After I returned from Prescott I walked the fence line and found where it was entering and exiting. Enough large tree branches have come down on top of my fences that all the gates now gape a little, some of them by about half a foot. To compensate for this, I’ve chained handy panels across them, especially the double gates. That keeps the turkeys from slipping out of the safe zone, unless of course they’re laying hens who will not be stopped from reaching their chosen nesting site by any means. On the other side of the gate I found a smooth, rounded indentation in the earth that lined up with one of the larger square holes in the handy panel. Definitely too small to be a coyote, who prefer to climb anyway. I was back to wondering about a feral cat.
Then Saturday I was talking with Kyle, the guy with the Kubota I covet who is presently doing some cleanup work for me. He’s been moving fallen trees from Tier Two to Tier One where I someday hope to burn them. Somehow, the conversation circled around to the many critters Moosie has deterred and I mentioned that Moosie took the otter that killed one of my toms. That’s when he says, “The last time I was down here, I saw an otter in the creek. That thing was really booking, riding the current.”
And in my mind’s eye that feral cat resolved to what it was: an otter.
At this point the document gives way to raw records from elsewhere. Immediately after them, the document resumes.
DFT results

process HF + Si(OH)3(OGa(OH)2(H2O)) → Si(OH)4 + GaF(OH)2(H2O) in the aqueous phase, 1 mol dm⁻³ in pure water, undissociated forms, no explicit solvent by ωB97M-V/SMD//B3LYP-D4 (remark: checked against only a few measurements; the continuum hydrates HF too weakly) => Gibbs energy of reaction at 25 °C -30.7 kJ/mol, electronic energy of reaction -13.9 kJ/mol
aq. reaction producing SiH(OH)(SiH3)2 + SiH4 from H2O + SiH(SiH3)3, 1 mol dm⁻³ in pure water, undissociated forms, no explicit solvent by PBE0-D3(BJ)/SMD//B3LYP-D4 (remark: checked against only a few measurements) => Gibbs energy of reaction at 25 °C -39.5 kJ/mol
the aqueous reaction H2O + [Al(OH)3(NH2)]⁻ → NH3 + [Al(OH)4]⁻, undissociated molecules at 1 mol/L in pure water, no explicit solvent by LC-ωPBE-D3(BJ)/SMD//B3LYP-D4 (remark: checked against only a few measurements) => Gibbs energy of reaction at 25 °C -74.1 kJ/mol
reaction Si(NH2)4 + H2SO4 → NH3 + Si(NH2)3(OS(O)2(OH)) in water, 1 mol dm⁻³ in pure water, undissociated forms, no explicit solvent by LC-ωPBE-D3(BJ)/SMD//B3LYP-D4 (remark: checked against only a few measurements) => Gibbs energy of reaction at 25 °C -135.4 kJ/mol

Computed values

When C2H3N3O5SZn2 (Pnma, orthorhombic) is calculated with r²SCAN+rVV10, the B is 54.1 GPa.
When As4IrLa2Pd3 (P-4m2, tetragonal) is calculated with r2SCAN, the B is 126 GPa.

First-principles data

LaRu2As2 [I4/mmm] by PBE, from the elastic constants → longitudinal sound velocity vl (polycrystalline average) 4.50 km/s, vt (polycrystal) 2.48 km/s, ΘD (elastic) 298 K
ordered W0.5Mo0.5Cl3 [Fm-3m] by r²SCAN+rVV10 → volume 28.2 Å³ per atom
CsTaF6 [R-3] by r²SCAN+rVV10 → volume 17.1 Å³ per atom
V2NH [I41/amd] by r2SCAN → G 159 GPa, E 396 GPa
monoclinic Ni₂GaS₃ (space group Cm, No. 8), Cm order by GGA-PBEsol => computed band gap 0.00 eV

Computed values

r2SCAN meta-GGA gives Sc$_6$Si$_{10}$O$_{29}$ (P-1) an optical dielectric constant of 3.16, a lowest optical phonon frequency at Γ of 69 cm⁻¹ and a highest zone-centre vibrational frequency including the LO shift of 1204 cm⁻¹.
HSE06, on the structure from r²SCAN+U gives double perovskite La$_2$NiTiO$_6$ an optical dielectric constant of 5.03.
r2SCAN meta-GGA predicts that Na2SnGeBr6 (R3) has an optical dielectric constant of 3.92.
r2SCAN meta-GGA gives MgBeSiO$_4$ (Pnma) an optical dielectric constant of 2.72, a lowest optical phonon frequency at Γ of 89 cm⁻¹ and a highest zone-centre vibrational frequency including the LO shift of 1154 cm⁻¹.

ordered Sc$_{0.75}$In$_{0.25}$N (space group C2/c, #15) | PBE | energy relative to the C2/m order with 42% unlike pairs -0.401 meV/atom
ordered Mg$_{0.75}$Zn$_{0.25}$O (space group C2/m, #12), 46% unlike-species pairs, C2/m ordering | MACE-MPA-0 (machine-learned potential) | energy relative to the C2/m order with 42% unlike pairs -1.903 meV/atom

According to SevenNet-0 (machine-learned potential), Cu substituting for Ag in YPtAg2 in I4/mmm (1 in 18) has a substitution energy of 0.2 eV.
According to PBEsol, the Pb_In defect (site 1 of 2) in SnIn3Sc12 in P4/mmm, #123 (1 out of 6) (remark: doubtful: the average over energy may be far from the value at the Fermi level itself, and can even change the other way) has a density of states within about 0.4 eV of the Fermi level of 1.491 states/eV per atom.
According to WC, the (110) surface plane of Heusler SnNi2Ti (6.4 Å slab) has a density of states within about 0.2 eV of the Fermi level of 0.975 states/eV per atom.
According to r2SCAN+rVV10, the v_Nb^{0} defect in Mn4NbZr in F-43m, #216 (supercell size: 24 atoms, reference: pure elements) has a defect formation energy of 4.1 eV.
According to SevenNet-0 (machine-learned potential), the (100) surface of YSc2Sb3 in I4/mmm (4.2 Å film) has a surface energy of 0.9 J/m2.
According to r²SCAN, a neutral Au vacancy in TaFe4Au in F-43m (24-atom cell) has a mean outward shift of the defect site's first shell of neighbours of -0.035 Å and a largest shift of a host atom of 0.050 Å.
At the MACE-MPA-0 (machine-learned potential) level, Cl substituting for Se (next to 3 Cu and 1 Ge) in orthorhombic Cu2GeSe3 in Imm2 (1 in 15) shows a substitution energy of -0.2 eV.
At the r²SCAN level, a film, in (110) orientation, of ZnAgTi4 (with a thickness of about 8 Å) (remark: doubtful: the cells may be in different spin or electronic states, so their differences needn't come from the stated change) shows a work function of 4.2 eV.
Calculated properties

SevenNet-l3i5+D3(BJ) (machine-learned potential) gives a sheet of InGeS3 (P-31m) (1 layer) an energy of formation of -0.47 eV/atom.

r2SCAN predicts that Mn2FeNi (I-4m2) (remark: doubtful) has an energy of formation of 0.07 eV/atom.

DFT (r2SCAN) predicts that Mg4SbAsN (space group Cmcm) has an average distance d_avg from As to the 9 nearest atoms of 2.945 Å.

{"formula": "CoVS2Br2", "case": "ultrathin sheet, strained +2.25% along both in-plane axes", "xc": "DFT-LDA", "maximum atom-resolved spin moment [Bohr magnetons]": 1.504, "E(ε) − E(0) [meV per atom]": 6.489, "mean in-plane 2D stress (positive = tensile) [N/m]": 1.944}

Computed values

Q: What does DFT (r2SCAN) give for ordered Mg0.5Zn0.5PbSe2 [P-42m]?
A: The density is 5.428 g/cm³, the mean distance to the nearest neighbour is 2.620 Å, the lattice constant a is 6.138 Å, the lattice constant c is 6.657 Å and the mean distance from the Pb site to its 4 nearest neighbours is 2.947 Å.

Task: estimate the hybrid DFT (HSE06) result for Li3PS4 [I-42m].
Answer: computed band gap 4.0 eV

Q: What does r2SCAN+D3(BJ) give for ZnThBr6 [C2/m] (remark: without LO-TO splitting)?
A: The top optical phonon is 197 cm⁻¹.

Q: What does MACE-MPA-0 (machine-learned potential) give for Ti2CoAl3 [P4/mmm]?
A: The energy of formation is -0.5 eV per atom.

That critter has been waiting until the dogs are sleeping up on Tier Four, then slithering easily through the square in the handy panel, trekking across the pasture to the barn to take my eggs. Then, later in the afternoon, it was crossing into the Mason Ditch and making its way to my chicken coop (which is only a yard or so off the ditch bank) to fill its belly on another round of organic eggs.
Bear is now spending his days down in the pasture, abandoned there by Moosie, who can get up to Tier Three as easily as he makes his way down to Tier Two. But Moosie doesn’t need to be held down on Tier Two. Even starting from the parking area, he’s fast enough to reach the fence line before Bear. Meanwhile, I’ll wire some hardware cloth to the handy panel.
@!*%*!! otter! You are not welcome to my eggs!
Love your stories with description of what is going on. I could not figure what might have been getting eggs. Never thought of an otter. Does everyone have idea to trap and relocate, or some idea how to deal with critter. Be sure to let us know how you handle the situation. Your stories sure confirm you are a good author.